In view of the foregoing testimony I cannot summon the temerity to make a finding as to the strength of the tide, but shall base a decision on the theory that it did not exceed 1 knot an hour.
In any case it was not sufficient to force the Russell town down upon and across the bow of the L.I. float 22, and this is stated as finding (b).
The maneuver of the Chester and her floats to round the buoy at the northern edge of the Claremont Channel was not to be anticipated on The Russell, at the time when these two came into mutual sight, the destination of the former not being apparent. Nor is it seen why the turn should have as much as Dennen described it when he said it was not 'all the way straight up the river'. His probable course would only incline him enough to the north of Governor's Island to allow that the ebb tide should not deflect him below Buttermilk Channel, if that was his intermediate objective. The effort to interpret the turn that was made into such a maneuver as to put the Russell tow into an overtaking position, is less than convincing, and by a wide margin.

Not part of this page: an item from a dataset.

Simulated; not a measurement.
{"material": "amorphous Ta₅₄Al₂₉Bi₉Ti₈ oxide", "family": "optical oxide films and glasses", "design": {"base": "Ta", "second": "Al", "second_percent": 29, "third": "Ti", "third_percent": 8, "fourth": "Bi", "fourth_percent": 9}, "nominal_atomic_percent": {"Al": 9.42, "Bi": 2.92, "O": 67.53, "Ta": 17.53, "Ti": 2.6}, "method": "One cell of this glass, which learned potentials quenched from the melt and DFT then relaxed. One cell's values scatter about the glass's. Springs kept the hot anions from pairing. So fast a quench leaves more disorder than a real glass has, and the composition may really crystallise or unmix. VASP then calculated the cells in r²SCAN+rVV10 at one k-point, without spin. A cell counts as relaxed if no force is over 0.15 eV/Å. A learned potential proposes how the ions follow a strain or a field, and directions in which it slides are pinned. That can leave one cell's modulus a fifth too high. The moduli are Voigt's averages, an upper bound. Neighbours are counted within 1.32 times the cation's usual distance to its three nearest anions, and their means are over the cations. The mean bond length averages each kind of bond's median. The formation energy is from the elements' crystals and molecules, whose runs had their own cutoff and k-meshes, with no correction. The electrons' responses are plain r²SCAN's. The spectrum is of independent electrons on a finer mesh, with the empty bands raised by HSE06's shift. Tauc's line is fitted where α is 30,000 to 200,000 per cm, and no gap is given where it ends well below the cells' lowest transitions. The index is at 633 nm, from ε∞ in a finite field, with that spectrum's dispersion.", "check_against_measurements": {"summary": "Against measurements on dense films and bulk glasses of oxides and oxynitrides, this method's mean error, and its root-mean-square error in a change, were: density 1% low and 5% (45 cases); Young's modulus 18% low and 21% (29 cases); index 1% high and 3% (34 cases); dielectric constant κ 3% low and 37% (76 cases); Tauc gap 13% low and 23% (31 cases, and 1 with no value). Over amorphous materials of all sorts, they were 1% high and 2% for 50 bond lengths, and 1% high and 13% for 53 coordination numbers. No formation energy or thermal conductivity was compared.", "properties": {"density": {"bar": "met", "least_change_taken_as_resolved": "12%"}, "Young's modulus": {"bar": "missed, with an error in a change of 21% (23% among films), against a bar of 11% and 64% for predicting no change", "least_change_taken_as_resolved": "26%"}, "refractive index": {"bar": "missed, with an error in a change of 4.1% among films, against a bar of 3.5% and 19% for predicting no change", "least_change_taken_as_resolved": "7%"}, "dielectric constant κ": {"bar": "missed, with an error in a change of 37% (45% among films), against a bar of 15% and 90% for predicting no change", "least_change_taken_as_resolved": "57%"}, "Tauc gap": {"bar": "missed, with an error in a change of 23%, against a bar of 9% and 39% for predicting no change", "least_change_taken_as_resolved": "26%"}, "mean bond length": {"bar": "missed, with an error in a change of 2.7% among films, against a bar of 2% and 22% for predicting no change", "least_change_taken_as_resolved": "4%"}, "mean coordination number": {"bar": "missed, with an error in a change of 13% (15% among films), against a bar of 10% and 69% for predicting no change", "least_change_taken_as_resolved": "17%"}}}, "atoms_in_the_cell": {"Al": 10, "Bi": 3, "O": 66, "Ta": 17, "Ti": 2}, "density_g_per_cm3": 6.249, "youngs_modulus_gpa": 80.632, "mean_coordination": 5.125, "mean_bond_length_angstrom": 1.932, "formation_energy_ev_per_atom": -2.946, "static_dielectric_constant": 11.939, "refractive_index": 1.957, "tauc_gap_ev": 4.586, "bulk_modulus_gpa": 67.834, "shear_modulus_gpa": 30.967, "electronic_dielectric_constant": 3.693, "hse06_gap_between_levels_at_gamma_ev": 4.664, "failures": [], "structure_from_the_learned_potential": {"cubic_cell_side_angstrom": 11.131, "positions_angstrom": {"Al": [[9.797, 6.583, 7.421], [0.664, 0.276, 7.342], [11.107, 5.368, 4.446], [2.36, 6.701, 5.886], [10.09, 8.871, 2.704], [4.122, 4.316, 4.351], [1.875, 7.475, 3.016], [8.598, 5.908, 10.259], [4.844, 1.502, 4.997], [7.215, 7.611, 7.623]], "Bi": [[10.445, 3.521, 6.842], [7.511, 10.672, 9.312], [9.612, 3.17, 1.668]], "O": [[4.661, 9.84, 2.871], [0.21, 7.723, 2.165], [1.4, 3.552, 9.03], [3.26, 3.026, 0.269], [3.152, 5.863, 9.452], [5.891, 2.813, 0.251], [10.524, 5.328, 8.576], [7.297, 6.733, 0.07], [5.034, 0.797, 1.178], [9.779, 7.287, 11.009], [2.772, 10.202, 0.82], [7.592, 3.689, 2.231], [7.735, 4.375, 9.771], [1.117, 1.493, 6.165], [9.532, 5.03, 0.471], [3.513, 2.738, 4.878], [10.62, 5.245, 2.756], [0.611, 3.793, 5.038], [5.885, 1.616, 3.614], [3.28, 8.465, 9.473], [4.528, 10.723, 10.156], [8.4, 6.7, 8.618], [0.882, 9.696, 10.324], [9.302, 9.746, 9.77], [5.836, 4.473, 4.684], [2.734, 8.421, 5.939], [7.773, 10.981, 5.476], [10.854, 7.914, 8.077], [4.059, 4.56, 2.643], [10.098, 2.535, 10.736], [8.091, 1.154, 1.567], [8.595, 8.186, 2.192], [8.212, 1.105, 7.993], [1.237, 6.6, 4.494], [2.038, 10.464, 7.9], [1.501, 0.823, 3.516], [5.78, 7.493, 8.74], [7.47, 9.416, 7.636], [8.021, 3.752, 6.854], [5.993, 2.205, 6.184], [6.653, 9.625, 0.85], [9.838, 9.255, 4.38], [1.681, 3.284, 2.833], [6.545, 6.443, 6.338], [0.129, 1.122, 8.799], [5.326, 8.559, 5.138], [1.644, 5.932, 7.271], [9.356, 2.179, 5.415], [2.024, 9.337, 3.299], [5.391, 4.488, 8.012], [2.545, 1.074, 9.913], [10.105, 5.518, 5.94], [6.234, 6.917, 2.973], [3.657, 7.485, 3.575], [0.881, 6.846, 10.384], [4.775, 7.997, 0.559], [5.178, 5.352, 10.739], [1.986, 6.137, 1.762], [1.021, 1.24, 0.815], [3.963, 0.008, 5.219], [8.766, 7.764, 6.412], [5.152, 2.22, 9.151], [10.731, 10.295, 1.93], [3.774, 5.711, 5.392], [10.396, 10.454, 6.847], [0.938, 4.442, 0.302]], "Ta": [[9.031, 9.596, 5.991], [6.966, 7.815, 1.477], [4.287, 1.574, 10.643], [4.755, 9.974, 1.08], [5.979, 3.985, 9.819], [4.52, 7.068, 9.987], [3.62, 9.394, 4.602], [1.31, 10.917, 1.981], [11.102, 6.094, 0.989], [7.823, 1.572, 6.258], [6.417, 4.578, 6.466], [1.321, 5.452, 9.039], [0.68, 2.173, 10.208], [2.592, 10.188, 9.625], [6.632, 2.111, 1.965], [2.54, 4.238, 1.579], [10.668, 8.484, 9.804]], "Ti": [[1.654, 2.276, 4.639], [5.197, 6.921, 4.467]]}}, "structure_relaxed_by_dft": {"cubic_cell_side_angstrom": 11.084, "positions_angstrom": {"Al": [[9.723, 6.596, 7.405], [0.646, 0.255, 7.285], [11.038, 5.374, 4.461], [2.333, 6.643, 5.923], [9.997, 8.866, 2.681], [4.072, 4.286, 4.302], [1.872, 7.454, 3.043], [8.725, 5.796, 10.077], [4.811, 1.493, 5.005], [7.13, 7.593, 7.541]], "Bi": [[10.45, 3.486, 6.842], [7.418, 10.631, 9.312], [9.603, 3.171, 1.717]], "O": [[4.71, 9.753, 2.859], [0.187, 7.711, 2.218], [1.31, 3.531, 8.94], [3.221, 3.011, 0.209], [3.116, 5.769, 9.478], [5.865, 2.815, 0.279], [10.353, 5.401, 8.773], [7.377, 6.615, 0.005], [5.02, 0.783, 1.177], [9.755, 7.276, 10.967], [2.802, 10.118, 0.795], [7.583, 3.698, 2.296], [7.784, 4.278, 9.683], [1.101, 1.5, 6.136], [9.53, 5.001, 0.488], [3.475, 2.704, 4.825], [10.558, 5.221, 2.774], [0.607, 3.799, 5.027], [5.845, 1.635, 3.626], [3.234, 8.387, 9.457], [4.536, 10.664, 10.091], [8.294, 6.681, 8.529], [0.874, 9.731, 10.306], [9.243, 9.73, 9.749], [5.786, 4.538, 4.6], [2.772, 8.349, 5.946], [7.656, 11.005, 5.465], [10.787, 7.924, 8.039], [4.052, 4.515, 2.587], [10.098, 2.528, 10.731], [8.064, 1.157, 1.586], [8.542, 8.141, 2.135], [8.127, 1.155, 7.995], [1.219, 6.597, 4.519], [2.008, 10.379, 7.832], [1.523, 0.797, 3.499], [5.711, 7.476, 8.67], [7.385, 9.401, 7.589], [7.975, 3.767, 6.773], [5.924, 2.292, 6.168], [6.657, 9.542, 0.709], [9.71, 9.295, 4.33], [1.644, 3.277, 2.781], [6.476, 6.405, 6.283], [0.105, 1.091, 8.739], [5.371, 8.467, 5.106], [1.555, 5.916, 7.313], [9.383, 2.148, 5.451], [2.061, 9.29, 3.289], [5.36, 4.506, 8.017], [2.564, 1.062, 9.814], [10.076, 5.518, 5.978], [6.227, 6.832, 2.905], [3.661, 7.413, 3.572], [0.918, 6.918, 10.396], [4.79, 7.912, 0.565], [5.201, 5.325, 10.72], [1.961, 6.124, 1.797], [1.083, 1.221, 0.808], [3.999, 11.058, 5.24], [8.693, 7.751, 6.348], [5.237, 2.178, 9.114], [10.689, 10.255, 1.888], [3.71, 5.629, 5.395], [10.311, 10.427, 6.804], [0.982, 4.526, 0.206]], "Ta": [[8.916, 9.598, 5.961], [6.942, 7.702, 1.371], [4.299, 1.561, 10.586], [4.777, 9.911, 1.063], [6.014, 3.961, 9.774], [4.497, 6.999, 9.942], [3.675, 9.309, 4.61], [1.335, 10.833, 1.961], [11.041, 6.122, 1.009], [7.781, 1.631, 6.261], [6.331, 4.533, 6.42], [1.269, 5.442, 9.105], [0.695, 2.126, 10.145], [2.589, 10.132, 9.561], [6.612, 2.13, 1.985], [2.528, 4.235, 1.532], [10.631, 8.492, 9.774]], "Ti": [[1.624, 2.266, 4.59], [5.221, 6.813, 4.407]]}}, "run_times": ["melt and quench on the learned potential PET-MAD-S 1.6 (with VASP's single points, to correct its pressure), 6 runs (98 to 102 atoms): 7,215 to 7,992 s each on 4 vCPUs (AMD EPYC).", "r²SCAN+rVV10 relaxation in VASP, 6 runs (98 to 102 atoms): 870 to 3,631 s each on 16 vCPUs (AMD EPYC).", "r²SCAN response to a field in VASP, 4 runs (98 to 102 atoms): 1,908 to 2,592 s each on 16 vCPUs (AMD EPYC).", "r²SCAN response to a field in VASP (again, by damped steps, as the Born charges had missed their sum rule) (102 atoms): 2,364 s on 16 vCPUs (AMD EPYC).", "r²SCAN+rVV10 force constants in VASP, 4 runs (98 to 102 atoms): 635 to 1,061 s each on 16 vCPUs (AMD EPYC, Intel Xeon).", "r²SCAN+rVV10 elastic constants in VASP, with no result: 955 s on 16 vCPUs (Intel Xeon).", "HSE06 levels in VASP, 4 runs (98 to 102 atoms): 212 to 256 s each on 16 vCPUs (AMD EPYC, Intel Xeon).", "r²SCAN optical spectrum in VASP, 4 runs (98 to 102 atoms): 426 to 826 s each on 16 vCPUs (AMD EPYC, Intel Xeon).", "r²SCAN+rVV10 elastic constants in VASP, 5 runs (98 to 102 atoms): 1,066 to 1,415 s each on 16 vCPUs (AMD EPYC)."]}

All that The Russell did was to hold her course and speed, which she was bound to do as the situation opened; she did not rest under any contrary compulsion by any maneuver of the Chester tow which has been convincingly demonstrated until it became evident that the latter's navigation was neither one thing nor the other; that is, she did not hold back to pass under the stern of the Russell tow, nor did she signal to ask the latter to forgo its privilege, nor did she turn as close to the buoy as her testimony was designed to establish. The Russell tow was far enough out into the waters north of the naval anchorage according to Dennen's own testimony, to enable even a 300 foot carfloat to be turned as desired, without fouling.
There was at least a lack of alertness in the pilot house of The Chester including the failure to post a look-out on the starboard float, once the Russell tow was observed; this leads to the conclusion presently held, that the navigator of The Chester was not equal to the requirements of the known situation. If the turning maneuver had been decided upon at once, it seems clear that the floatman would have been promptly posted to give proper signals in the process of its accomplishment. Instead, he (Folz) remained in the pilot house until the rounding of the buoy. He said that as his tow came out of Greenville Channel 'I spotted this Russell boat coming upstream, off our starboard hand, about five or six hundred years away.
'Then I didn't look around any more because I figured, well, the captain, he seen him and the other captain seen us.'
The inference would be permissible, although it is not put in the form of a finding, that the Chester's own account of the happening following the inception of litigation, was so confused that the original allegation in the petition to the effect that the Russell tow was first observed 'off the port bow' was not an inadvertent statement of the pleader.
From all the evidence it is concluded that the libelants have sustained the burden of proof, and that the impending petition has failed in that respect. The libelants may take the usual decree with costs, and the impending petition is dismissed without costs.